* **Required work**
Copy the data exactly from the line that contains "Sn 3.827 19.626 21.527" through the line that contains "Se 3.776 2.174 23.12", keeping both end lines and leaving out everything else.

* **Given information**

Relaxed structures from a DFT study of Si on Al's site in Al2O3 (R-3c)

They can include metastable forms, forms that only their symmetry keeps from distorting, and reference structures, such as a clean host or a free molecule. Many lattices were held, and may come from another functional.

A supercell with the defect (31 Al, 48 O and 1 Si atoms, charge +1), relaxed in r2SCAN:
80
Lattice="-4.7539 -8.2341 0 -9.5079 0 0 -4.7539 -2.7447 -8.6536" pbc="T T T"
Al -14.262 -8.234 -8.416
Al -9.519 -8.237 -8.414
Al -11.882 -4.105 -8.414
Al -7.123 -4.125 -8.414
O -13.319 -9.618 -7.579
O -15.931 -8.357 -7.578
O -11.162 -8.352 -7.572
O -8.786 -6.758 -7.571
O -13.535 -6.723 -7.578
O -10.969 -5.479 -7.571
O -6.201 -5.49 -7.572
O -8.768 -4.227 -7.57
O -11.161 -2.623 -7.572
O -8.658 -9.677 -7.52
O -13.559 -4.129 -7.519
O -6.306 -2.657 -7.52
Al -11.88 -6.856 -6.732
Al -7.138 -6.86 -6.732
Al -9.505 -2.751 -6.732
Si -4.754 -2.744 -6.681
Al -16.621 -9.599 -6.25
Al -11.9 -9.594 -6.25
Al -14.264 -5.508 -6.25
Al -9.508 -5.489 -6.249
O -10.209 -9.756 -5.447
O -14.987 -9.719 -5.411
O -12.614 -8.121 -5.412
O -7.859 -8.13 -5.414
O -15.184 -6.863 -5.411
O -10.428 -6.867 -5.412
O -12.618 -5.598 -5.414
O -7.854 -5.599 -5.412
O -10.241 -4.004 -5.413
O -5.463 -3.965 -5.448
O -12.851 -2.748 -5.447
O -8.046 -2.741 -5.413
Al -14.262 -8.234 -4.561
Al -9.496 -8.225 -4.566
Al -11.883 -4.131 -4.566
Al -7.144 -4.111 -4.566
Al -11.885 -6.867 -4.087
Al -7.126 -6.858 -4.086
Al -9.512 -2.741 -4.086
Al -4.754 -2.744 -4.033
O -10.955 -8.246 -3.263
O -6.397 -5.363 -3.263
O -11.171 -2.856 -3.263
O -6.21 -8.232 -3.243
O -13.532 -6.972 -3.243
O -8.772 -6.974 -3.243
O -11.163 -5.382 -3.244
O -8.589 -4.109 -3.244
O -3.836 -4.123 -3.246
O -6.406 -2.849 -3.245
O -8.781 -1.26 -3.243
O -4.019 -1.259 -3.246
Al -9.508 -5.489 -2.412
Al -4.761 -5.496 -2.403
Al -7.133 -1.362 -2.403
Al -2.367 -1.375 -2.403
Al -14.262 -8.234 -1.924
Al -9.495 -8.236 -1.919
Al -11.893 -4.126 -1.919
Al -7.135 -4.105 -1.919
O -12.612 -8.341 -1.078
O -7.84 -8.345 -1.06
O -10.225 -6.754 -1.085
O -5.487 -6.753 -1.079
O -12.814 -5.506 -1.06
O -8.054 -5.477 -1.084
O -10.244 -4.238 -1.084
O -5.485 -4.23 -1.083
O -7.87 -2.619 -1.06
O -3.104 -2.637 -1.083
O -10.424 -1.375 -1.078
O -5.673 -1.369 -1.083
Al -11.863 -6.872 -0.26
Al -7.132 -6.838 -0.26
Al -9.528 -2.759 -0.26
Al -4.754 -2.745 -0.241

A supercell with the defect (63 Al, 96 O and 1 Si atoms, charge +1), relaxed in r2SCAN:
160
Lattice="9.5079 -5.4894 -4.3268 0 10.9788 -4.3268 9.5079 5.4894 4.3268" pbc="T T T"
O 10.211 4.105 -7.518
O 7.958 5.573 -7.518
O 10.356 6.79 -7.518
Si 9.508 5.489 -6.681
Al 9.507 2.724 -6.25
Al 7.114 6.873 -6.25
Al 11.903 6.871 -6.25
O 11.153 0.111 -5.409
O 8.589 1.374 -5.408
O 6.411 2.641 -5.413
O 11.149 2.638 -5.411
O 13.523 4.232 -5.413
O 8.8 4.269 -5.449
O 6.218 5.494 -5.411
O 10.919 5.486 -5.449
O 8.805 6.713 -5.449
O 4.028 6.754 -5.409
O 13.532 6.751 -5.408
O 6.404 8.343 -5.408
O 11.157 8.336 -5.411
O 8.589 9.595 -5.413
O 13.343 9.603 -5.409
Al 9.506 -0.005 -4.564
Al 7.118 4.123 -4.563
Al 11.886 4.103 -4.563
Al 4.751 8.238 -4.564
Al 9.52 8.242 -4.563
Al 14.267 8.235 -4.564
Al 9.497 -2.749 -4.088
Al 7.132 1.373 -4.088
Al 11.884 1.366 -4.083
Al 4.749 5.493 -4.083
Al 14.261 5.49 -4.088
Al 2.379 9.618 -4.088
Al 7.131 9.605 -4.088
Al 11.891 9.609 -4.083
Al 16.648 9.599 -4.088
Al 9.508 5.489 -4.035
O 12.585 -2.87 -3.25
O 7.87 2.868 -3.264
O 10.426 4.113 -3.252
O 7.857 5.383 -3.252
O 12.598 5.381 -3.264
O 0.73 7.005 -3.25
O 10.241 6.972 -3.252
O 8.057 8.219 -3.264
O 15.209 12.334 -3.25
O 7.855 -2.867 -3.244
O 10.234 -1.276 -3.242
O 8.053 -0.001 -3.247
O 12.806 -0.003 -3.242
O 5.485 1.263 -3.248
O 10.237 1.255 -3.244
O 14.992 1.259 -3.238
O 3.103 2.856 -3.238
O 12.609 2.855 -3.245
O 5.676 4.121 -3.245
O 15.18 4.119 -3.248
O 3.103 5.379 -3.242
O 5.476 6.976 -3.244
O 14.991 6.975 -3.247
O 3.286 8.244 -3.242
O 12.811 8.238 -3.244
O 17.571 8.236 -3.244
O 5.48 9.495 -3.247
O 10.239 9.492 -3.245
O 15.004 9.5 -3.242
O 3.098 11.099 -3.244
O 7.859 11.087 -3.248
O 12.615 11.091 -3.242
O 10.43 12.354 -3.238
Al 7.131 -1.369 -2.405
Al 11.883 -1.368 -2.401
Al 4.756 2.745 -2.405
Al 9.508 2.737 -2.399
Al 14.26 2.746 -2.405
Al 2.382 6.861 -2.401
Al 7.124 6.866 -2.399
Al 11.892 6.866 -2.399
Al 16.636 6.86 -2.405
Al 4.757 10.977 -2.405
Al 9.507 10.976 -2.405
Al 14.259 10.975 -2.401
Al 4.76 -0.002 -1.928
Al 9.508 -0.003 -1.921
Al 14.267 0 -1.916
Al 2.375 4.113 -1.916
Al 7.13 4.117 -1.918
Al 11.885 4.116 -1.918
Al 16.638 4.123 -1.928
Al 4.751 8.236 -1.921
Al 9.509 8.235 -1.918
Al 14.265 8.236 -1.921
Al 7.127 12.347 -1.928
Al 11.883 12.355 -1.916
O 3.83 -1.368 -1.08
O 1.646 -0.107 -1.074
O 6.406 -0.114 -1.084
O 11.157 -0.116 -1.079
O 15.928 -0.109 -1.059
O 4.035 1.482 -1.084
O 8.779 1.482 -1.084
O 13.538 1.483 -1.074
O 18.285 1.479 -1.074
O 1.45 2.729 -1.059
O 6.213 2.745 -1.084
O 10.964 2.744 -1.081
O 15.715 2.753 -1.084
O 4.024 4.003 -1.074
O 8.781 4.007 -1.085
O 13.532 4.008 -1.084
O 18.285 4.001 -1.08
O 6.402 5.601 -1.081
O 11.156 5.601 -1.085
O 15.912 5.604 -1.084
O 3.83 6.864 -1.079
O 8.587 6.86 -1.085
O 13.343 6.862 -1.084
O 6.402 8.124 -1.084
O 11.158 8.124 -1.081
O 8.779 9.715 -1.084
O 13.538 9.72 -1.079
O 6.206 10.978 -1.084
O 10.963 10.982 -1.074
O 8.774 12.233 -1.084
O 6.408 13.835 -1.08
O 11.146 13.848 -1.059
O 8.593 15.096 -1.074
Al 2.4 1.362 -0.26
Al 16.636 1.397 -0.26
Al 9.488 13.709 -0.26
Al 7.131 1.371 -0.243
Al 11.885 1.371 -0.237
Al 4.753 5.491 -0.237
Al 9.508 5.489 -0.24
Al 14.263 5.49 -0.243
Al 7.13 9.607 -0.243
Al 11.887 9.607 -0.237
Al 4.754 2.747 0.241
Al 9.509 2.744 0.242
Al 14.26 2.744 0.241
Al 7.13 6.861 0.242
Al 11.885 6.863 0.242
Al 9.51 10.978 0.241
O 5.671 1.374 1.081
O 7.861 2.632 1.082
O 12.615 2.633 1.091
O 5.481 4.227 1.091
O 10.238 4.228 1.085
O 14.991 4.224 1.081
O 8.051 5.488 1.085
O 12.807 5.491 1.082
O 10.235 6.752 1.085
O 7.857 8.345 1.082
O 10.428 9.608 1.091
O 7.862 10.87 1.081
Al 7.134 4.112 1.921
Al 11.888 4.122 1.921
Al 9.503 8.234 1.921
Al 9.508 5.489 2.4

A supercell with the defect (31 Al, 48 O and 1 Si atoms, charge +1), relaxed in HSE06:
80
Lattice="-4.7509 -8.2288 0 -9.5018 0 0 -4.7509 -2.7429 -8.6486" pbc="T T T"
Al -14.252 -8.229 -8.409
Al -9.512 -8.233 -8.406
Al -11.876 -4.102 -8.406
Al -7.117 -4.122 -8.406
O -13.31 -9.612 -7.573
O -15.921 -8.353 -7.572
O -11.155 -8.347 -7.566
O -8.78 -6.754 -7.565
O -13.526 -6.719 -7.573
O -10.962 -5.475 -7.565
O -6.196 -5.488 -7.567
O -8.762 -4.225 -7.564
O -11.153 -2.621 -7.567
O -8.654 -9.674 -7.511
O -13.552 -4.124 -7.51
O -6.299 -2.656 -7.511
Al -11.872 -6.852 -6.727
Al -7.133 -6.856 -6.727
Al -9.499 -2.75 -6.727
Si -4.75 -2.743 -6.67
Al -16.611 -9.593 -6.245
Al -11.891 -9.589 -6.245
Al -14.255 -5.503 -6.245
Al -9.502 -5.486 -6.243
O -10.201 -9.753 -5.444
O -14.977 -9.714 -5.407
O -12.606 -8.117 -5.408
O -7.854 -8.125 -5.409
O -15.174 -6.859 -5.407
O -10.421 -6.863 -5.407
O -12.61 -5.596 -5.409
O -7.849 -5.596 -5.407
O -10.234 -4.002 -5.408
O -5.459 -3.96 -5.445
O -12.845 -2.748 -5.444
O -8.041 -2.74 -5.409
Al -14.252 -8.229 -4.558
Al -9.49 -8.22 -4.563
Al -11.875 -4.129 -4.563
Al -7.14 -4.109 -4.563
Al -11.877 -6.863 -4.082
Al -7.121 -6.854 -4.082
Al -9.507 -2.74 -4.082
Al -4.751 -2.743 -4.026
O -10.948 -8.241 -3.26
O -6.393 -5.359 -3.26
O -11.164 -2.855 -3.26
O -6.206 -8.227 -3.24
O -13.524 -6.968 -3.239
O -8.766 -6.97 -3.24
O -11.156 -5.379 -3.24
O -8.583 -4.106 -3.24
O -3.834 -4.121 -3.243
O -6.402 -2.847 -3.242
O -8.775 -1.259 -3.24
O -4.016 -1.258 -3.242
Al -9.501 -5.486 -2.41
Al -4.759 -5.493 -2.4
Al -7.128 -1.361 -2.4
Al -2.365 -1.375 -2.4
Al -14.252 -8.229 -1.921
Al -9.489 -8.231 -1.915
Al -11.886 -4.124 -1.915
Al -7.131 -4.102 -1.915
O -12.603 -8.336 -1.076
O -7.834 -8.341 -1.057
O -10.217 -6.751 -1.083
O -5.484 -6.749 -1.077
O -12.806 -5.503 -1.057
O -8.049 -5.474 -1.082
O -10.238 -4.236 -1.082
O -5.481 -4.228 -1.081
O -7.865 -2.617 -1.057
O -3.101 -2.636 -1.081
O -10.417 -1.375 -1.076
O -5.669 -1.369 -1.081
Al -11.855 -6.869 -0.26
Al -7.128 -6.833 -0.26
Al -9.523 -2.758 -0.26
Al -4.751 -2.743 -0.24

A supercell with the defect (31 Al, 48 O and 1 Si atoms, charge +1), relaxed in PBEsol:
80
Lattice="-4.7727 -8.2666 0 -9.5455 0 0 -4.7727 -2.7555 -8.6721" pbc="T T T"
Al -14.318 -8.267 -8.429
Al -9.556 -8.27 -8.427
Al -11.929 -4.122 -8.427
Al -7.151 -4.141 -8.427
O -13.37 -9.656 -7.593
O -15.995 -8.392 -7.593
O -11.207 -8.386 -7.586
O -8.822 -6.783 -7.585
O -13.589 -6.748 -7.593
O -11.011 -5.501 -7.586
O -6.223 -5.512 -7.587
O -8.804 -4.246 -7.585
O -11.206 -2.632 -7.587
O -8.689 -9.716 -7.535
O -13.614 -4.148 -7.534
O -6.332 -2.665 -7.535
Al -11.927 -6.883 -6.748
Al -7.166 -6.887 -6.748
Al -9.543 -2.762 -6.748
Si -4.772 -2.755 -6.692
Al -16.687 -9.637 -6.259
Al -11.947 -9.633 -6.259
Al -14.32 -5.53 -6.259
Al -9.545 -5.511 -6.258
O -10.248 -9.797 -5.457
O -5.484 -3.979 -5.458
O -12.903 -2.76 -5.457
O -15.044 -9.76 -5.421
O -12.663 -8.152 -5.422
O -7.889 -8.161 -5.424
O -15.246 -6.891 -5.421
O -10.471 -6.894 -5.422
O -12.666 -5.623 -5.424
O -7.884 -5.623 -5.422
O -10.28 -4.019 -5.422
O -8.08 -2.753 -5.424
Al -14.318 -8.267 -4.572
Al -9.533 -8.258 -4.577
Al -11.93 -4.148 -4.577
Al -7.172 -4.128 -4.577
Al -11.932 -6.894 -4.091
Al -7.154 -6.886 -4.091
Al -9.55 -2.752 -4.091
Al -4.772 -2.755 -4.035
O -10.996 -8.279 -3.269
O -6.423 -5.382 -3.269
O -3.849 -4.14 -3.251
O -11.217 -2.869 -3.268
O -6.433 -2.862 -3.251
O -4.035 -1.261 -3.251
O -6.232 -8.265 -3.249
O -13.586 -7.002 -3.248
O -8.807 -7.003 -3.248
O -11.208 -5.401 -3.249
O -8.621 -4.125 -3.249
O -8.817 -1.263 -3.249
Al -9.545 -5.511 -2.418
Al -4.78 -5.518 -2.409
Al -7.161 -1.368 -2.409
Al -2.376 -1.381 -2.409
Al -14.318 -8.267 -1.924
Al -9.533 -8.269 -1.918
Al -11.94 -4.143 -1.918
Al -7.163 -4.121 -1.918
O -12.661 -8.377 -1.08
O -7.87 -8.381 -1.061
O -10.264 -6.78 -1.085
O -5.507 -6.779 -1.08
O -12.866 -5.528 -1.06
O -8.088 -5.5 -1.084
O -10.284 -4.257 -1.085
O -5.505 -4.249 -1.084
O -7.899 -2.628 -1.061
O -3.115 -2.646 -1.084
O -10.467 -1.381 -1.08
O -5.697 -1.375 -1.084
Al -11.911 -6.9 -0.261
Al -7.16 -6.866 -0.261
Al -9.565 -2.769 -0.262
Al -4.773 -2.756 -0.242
---
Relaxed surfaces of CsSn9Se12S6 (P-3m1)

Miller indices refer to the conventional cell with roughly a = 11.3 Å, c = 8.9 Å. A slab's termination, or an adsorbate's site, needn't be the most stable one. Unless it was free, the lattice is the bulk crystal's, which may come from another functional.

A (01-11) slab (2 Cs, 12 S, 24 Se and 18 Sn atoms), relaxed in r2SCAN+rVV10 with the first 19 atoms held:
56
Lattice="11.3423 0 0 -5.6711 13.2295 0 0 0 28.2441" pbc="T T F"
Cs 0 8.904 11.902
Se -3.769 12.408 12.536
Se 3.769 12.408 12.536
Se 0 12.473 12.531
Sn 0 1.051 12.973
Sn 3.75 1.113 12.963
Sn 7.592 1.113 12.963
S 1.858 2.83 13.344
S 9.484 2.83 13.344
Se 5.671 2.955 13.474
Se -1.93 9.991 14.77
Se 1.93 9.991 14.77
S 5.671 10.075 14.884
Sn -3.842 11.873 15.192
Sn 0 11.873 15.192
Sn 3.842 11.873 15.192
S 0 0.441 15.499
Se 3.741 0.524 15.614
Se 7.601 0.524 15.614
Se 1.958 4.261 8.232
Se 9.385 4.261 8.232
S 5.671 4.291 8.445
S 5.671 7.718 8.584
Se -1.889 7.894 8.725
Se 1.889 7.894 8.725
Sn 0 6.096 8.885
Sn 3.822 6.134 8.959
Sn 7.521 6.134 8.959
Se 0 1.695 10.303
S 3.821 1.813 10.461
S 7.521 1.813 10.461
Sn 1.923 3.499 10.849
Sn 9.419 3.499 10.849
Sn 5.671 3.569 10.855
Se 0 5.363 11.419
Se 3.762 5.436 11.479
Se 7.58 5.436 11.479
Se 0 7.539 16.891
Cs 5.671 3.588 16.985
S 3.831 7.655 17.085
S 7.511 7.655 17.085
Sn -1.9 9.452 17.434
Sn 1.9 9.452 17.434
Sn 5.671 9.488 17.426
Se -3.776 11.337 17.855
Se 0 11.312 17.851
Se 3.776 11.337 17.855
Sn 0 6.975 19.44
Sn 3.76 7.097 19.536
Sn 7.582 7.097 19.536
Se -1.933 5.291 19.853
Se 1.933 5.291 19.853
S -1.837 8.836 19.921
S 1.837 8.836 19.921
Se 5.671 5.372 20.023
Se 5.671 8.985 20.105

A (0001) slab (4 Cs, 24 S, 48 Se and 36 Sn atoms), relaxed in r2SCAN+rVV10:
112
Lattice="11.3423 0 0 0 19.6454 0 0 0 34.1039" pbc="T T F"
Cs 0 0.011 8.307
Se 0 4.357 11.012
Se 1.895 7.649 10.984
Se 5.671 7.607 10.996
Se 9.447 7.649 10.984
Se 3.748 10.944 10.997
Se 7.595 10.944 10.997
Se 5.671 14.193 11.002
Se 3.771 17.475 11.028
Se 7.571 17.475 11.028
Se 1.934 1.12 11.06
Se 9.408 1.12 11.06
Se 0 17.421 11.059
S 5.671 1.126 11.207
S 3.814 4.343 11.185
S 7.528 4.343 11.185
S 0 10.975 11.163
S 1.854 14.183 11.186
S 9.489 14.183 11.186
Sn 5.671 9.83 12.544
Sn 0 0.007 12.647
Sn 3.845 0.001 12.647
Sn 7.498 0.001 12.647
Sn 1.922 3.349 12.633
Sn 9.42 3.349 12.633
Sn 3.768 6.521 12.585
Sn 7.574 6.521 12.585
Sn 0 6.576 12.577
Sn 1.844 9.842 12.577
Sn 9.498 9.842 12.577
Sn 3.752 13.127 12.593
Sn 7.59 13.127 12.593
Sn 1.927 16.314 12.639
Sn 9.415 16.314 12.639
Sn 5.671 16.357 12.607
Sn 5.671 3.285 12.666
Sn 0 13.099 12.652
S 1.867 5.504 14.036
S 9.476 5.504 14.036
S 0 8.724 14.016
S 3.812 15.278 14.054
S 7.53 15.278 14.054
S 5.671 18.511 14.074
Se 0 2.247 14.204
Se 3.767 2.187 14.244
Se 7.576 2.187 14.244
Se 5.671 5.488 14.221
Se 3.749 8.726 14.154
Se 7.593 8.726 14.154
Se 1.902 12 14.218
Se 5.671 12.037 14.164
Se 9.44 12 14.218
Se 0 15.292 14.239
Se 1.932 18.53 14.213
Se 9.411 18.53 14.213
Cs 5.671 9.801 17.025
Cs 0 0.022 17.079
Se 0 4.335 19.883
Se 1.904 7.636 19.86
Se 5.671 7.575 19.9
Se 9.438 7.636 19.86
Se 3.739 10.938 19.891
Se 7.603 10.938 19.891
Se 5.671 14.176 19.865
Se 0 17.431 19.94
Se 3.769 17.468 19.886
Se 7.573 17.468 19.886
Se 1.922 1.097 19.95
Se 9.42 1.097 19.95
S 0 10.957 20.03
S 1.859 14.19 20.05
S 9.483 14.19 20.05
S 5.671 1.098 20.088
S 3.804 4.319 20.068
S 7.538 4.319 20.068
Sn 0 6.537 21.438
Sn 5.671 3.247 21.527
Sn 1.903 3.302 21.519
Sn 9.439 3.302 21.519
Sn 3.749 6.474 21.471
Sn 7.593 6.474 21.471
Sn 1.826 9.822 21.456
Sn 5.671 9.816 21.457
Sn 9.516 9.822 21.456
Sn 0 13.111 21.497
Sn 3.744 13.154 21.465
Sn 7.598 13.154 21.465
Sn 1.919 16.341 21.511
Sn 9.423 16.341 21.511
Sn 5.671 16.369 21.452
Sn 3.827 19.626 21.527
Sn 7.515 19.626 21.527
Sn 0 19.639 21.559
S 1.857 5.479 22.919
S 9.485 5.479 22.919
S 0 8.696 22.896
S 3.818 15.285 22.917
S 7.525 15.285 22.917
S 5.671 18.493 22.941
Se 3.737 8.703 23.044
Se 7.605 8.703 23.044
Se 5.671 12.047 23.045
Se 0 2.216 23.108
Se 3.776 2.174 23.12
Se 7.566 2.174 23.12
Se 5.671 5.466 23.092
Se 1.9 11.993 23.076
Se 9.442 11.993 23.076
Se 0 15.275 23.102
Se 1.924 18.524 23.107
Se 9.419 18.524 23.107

* **Result for this exercise**
Sn 3.827 19.626 21.527
Sn 7.515 19.626 21.527
Sn 0 19.639 21.559
S 1.857 5.479 22.919
S 9.485 5.479 22.919
S 0 8.696 22.896
S 3.818 15.285 22.917
S 7.525 15.285 22.917
S 5.671 18.493 22.941
Se 3.737 8.703 23.044
Se 7.605 8.703 23.044
Se 5.671 12.047 23.045
Se 0 2.216 23.108
Se 3.776 2.174 23.12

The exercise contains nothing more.